Work to be completed. Wherever a line below holds the word "uniaxially", copy that line.

Records shown.
Simulation summary

Crystal & Space group & Case & Method & Remark & Result \\
\hline
Ba8Ir4CuAu3 & R3m & - & r2SCAN & - & density of states within about 0.4 eV of the Fermi level 0.671 states/eV per atom; energy of mixing from Ba2IrCu and Ba2IrAu in the R3m structure -1.071 meV/atom \\
Ti$_2$Al$_3$ & P4/m, #83 & Ga atom occupying an Al lattice site (Ga$_{Al}$) (next to 6 Al and 6 Ti), 1 out of 24 & r2SCAN & - & density of states within about 0.4 eV of the Fermi level 0.558 states/eV per atom \\
HfZrCN & P3m1, #156 & neutral missing C atom (v$_{C}$) (site 2 of 3), 36-atom supercell & PBEsol & - & density of states within about 0.4 eV of the Fermi level 0.252 states/eV per atom \\
BiNiF$_6$ & R$\bar{3}$, #148 & Pb atom occupying a Bi lattice site (Pb$_{Bi}$), 1 out of 4 & r²SCAN+rVV10 & - & density of states within about 0.4 eV of the Fermi level 0.195 states/eV per atom; spin polarisation near the Fermi level 65.51 %; largest spin moment on one atom 1.211 μB \\
Ge$_6$Si$_5$C$_3$ & Cm, #8 & neutral missing Ge atom (v$_{Ge}$) (site 6 of 6), 28-atom supercell & HISS & - & density of states within about 0.4 eV of the Fermi level 0.038 states/eV per atom \\
infinite-layer SrCuO$_2$ & - & - & HISS & - & density of states within about 0.4 eV of the Fermi level 0.139 states/eV per atom \\
MgHf$_4$S$_8$ & C2/m, #12 & - & vdW-DF3-opt2 & - & density of states within about 0.4 eV of the Fermi level 0.351 states/eV per atom \\
ScHfIrCu & F-43m & Mo substituting for Hf, 1 in 8 & r²SCAN+SOC & - & density of states within about 0.4 eV of the Fermi level 0.616 states/eV per atom \\
Hf$_4$Co$_7$Ge$_6$ & Im$\bar{3}$m, #229 & Nb atom occupying a Co lattice site (Nb$_{Co}$) (6-fold site), 1 out of 14 & r²SCAN+rVV10 & - & density of states within about 0.4 eV of the Fermi level 0.473 states/eV per atom \\
ScAu & Pm-3m & Y substituting for Sc, 1 in 16 & r²SCAN-L & - & density of states within about 0.4 eV of the Fermi level 0.809 states/eV per atom \\
Fr$_2$AgF$_6$ & Fm$\bar{3}$m, #225 & Zn atom occupying an Ag lattice site (Zn$_{Ag}$), 1 out of 4 & HSE06 & doubtful: a missing or small moment may come from starting with too little spin, or none & density of states within about 0.4 eV of the Fermi level 0.313 states/eV per atom \\
NbMo3S3Se5 & Cm & neutral S vacancy (next to 3 Mo), 24-atom cell & rVV10 & - & density of states within about 0.4 eV of the Fermi level 0.424 states/eV per atom \\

## hexagonal MnAu$_3$ in P6$_3$/mmc, No. 194
r²SCAN results
density: 15.73 g/cm³
energy above competing phases: 24 meV/atom
cohesive energy: 3.59 eV/atom
states at Fermi level: 0.36 per eV per atom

DFT results

* K2Co(SeO4)2·2H2O [P-1]: r²SCAN+U largest atomic moment 2.64 μB, magnetisation 0.00 T, lead of parallel spins over the best other order -3 meV per magnetic atom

Mg2PtPd3 (1 0 0) in Cmmm, 8.0 Å thin film by v2-sregTM => work function 4.4 eV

r2SCAN meta-GGA predicts that AcOCl (P4/nmm) has a V<sub>zz</sub>(Cl) of -0.72 ×10²¹ V/m², a chlorine electric field gradient (EFG) asymmetry parameter of 0.00, an abs(C<sub>Q</sub>) for Cl of 1.43 MHz and a highest NQR transition frequency for Cl of 0.714 MHz. r2SCAN meta-GGA predicts that NbMnRuRh (F-43m) has a reflectance at 450 nm of 59 %, a reflectance at 550 nm of 59 %, a reflectance at 633 nm of 55 % and a reflectance at 650 nm of 55 %. r2SCAN meta-GGA gives Fe2CuAl (F-43m) a saturation magnetization of 1.20 T and a degree of spin polarisation at the Fermi energy of -31 %. Experimentally, it has a saturation moment per atom of 0.825 μB (polycrystal, 5 K, SQUID magnetometry at 5 T). r²SCAN+rVV10 predicts that Tl<sub>3</sub>OsBr<sub>7</sub> (P1) has a Curie-Weiss temperature θ<sub>CW</sub> of -75 K. r2SCAN meta-GGA predicts that Ta<sub>2</sub>WFe (P4/mmm) has an E<sub>form</sub> of -0.05 eV/atom. HSE06 hybrid DFT gives AcAgHg2F8 (I-4m2) a theoretical band-gap energy of 2.51 eV. r²SCAN+rVV10 predicts that tin(II) bromide (Pnma) has a mean atoms-in-molecules (AIM) basin volume for Sn of 24.1 Å^3 and a mean atoms-in-molecules (AIM) basin volume for Br of 34.7 Å^3. r²SCAN+rVV10 gives BaMgRuP (P4/nmm) a reflectance at 450 nm of 35 %, a reflectance at 550 nm of 41 %, a reflectance at 633 nm of 49 % and a reflectance at 650 nm of 49 %.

Calculated properties

Zn substituting for Al at the (112)[1-10] symmetric tilt grain boundary in θ-CuAl2 (substituting for Al 1.1 Å from the boundary plane, one solute atom per 0.83 nm²) was studied in r2SCAN meta-GGA (remark: not checked against measurements), where its segregation energy E_seg (zero: solute substituting in bulk CuAl2, negative: bound) equals -0.25 eV.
Computed values

compound  space group  case  method  volume [Å³ per atom]  observed
Ga4In2Te5Se  Cm, No. 8  +3% biaxial strain parallel to (010)  PET-MAD-S 1.6+D3(BJ) (machine-learned potential)  32.6  -
ULi4O5  I4/m, No. 87  +0.75% biaxial strain parallel to (001)  MACE-MPA-0 (machine-learned potential)  10.5  -
TiZrSr2N4  P4mm, No. 99  -  PET-MAD-S 1.6 (machine-learned potential)  15.8  -
Pt3SnZrSe10  P3m1, No. 156  -0.8% biaxial strain parallel to (0001)  rVV10  23.5  -
CsNiF3 (cesium nickel fluoride)  Pm-3m, No. 221  -  r2SCAN meta-GGA  14.6  CsNiF3 (P63/mmc): volume 17.60 Å³/atom (diffraction)
CoMnSi2  P21, No. 4  -  DFT (PBEsol)  10.9  -
Y2C3 (yttrium sesquicarbide)  I-43d, No. 220  uniaxially strained by -1% along [110]  PET-OMat-S (machine-learned potential)  14.0  -
Ni8W  I4/mmm, No. 139  uniaxially strained by -2.4% along [100]  MEAM (force field)  11.2  -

DFT results

[r2SCAN] orthorhombic Bi1 La6 Mg5 (#65): average volume per atom = 32 Å³ per atom
[r2SCAN] hexagonal Bi2 Hf3 Ni1 Zr3 (#189): average volume per atom = 22 Å³ per atom
[r2SCAN] monoclinic Al3 Fe1 Ni6 (#11): average volume per atom = 11 Å³ per atom
[r2SCAN] orthorhombic Cu1 Eu2 K1 S6 (#70): average volume per atom = 24 Å³ per atom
monoclinic GdZn₃O₄ in P2₁/m, monoclinic by r2SCAN meta-GGA -> average volume per atom 13.1 Å³/atom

Answer to the problem.
Y2C3 (yttrium sesquicarbide)  I-43d, No. 220  uniaxially strained by -1% along [110]  PET-OMat-S (machine-learned potential)  14.0  -
Ni8W  I4/mmm, No. 139  uniaxially strained by -2.4% along [100]  MEAM (force field)  11.2  -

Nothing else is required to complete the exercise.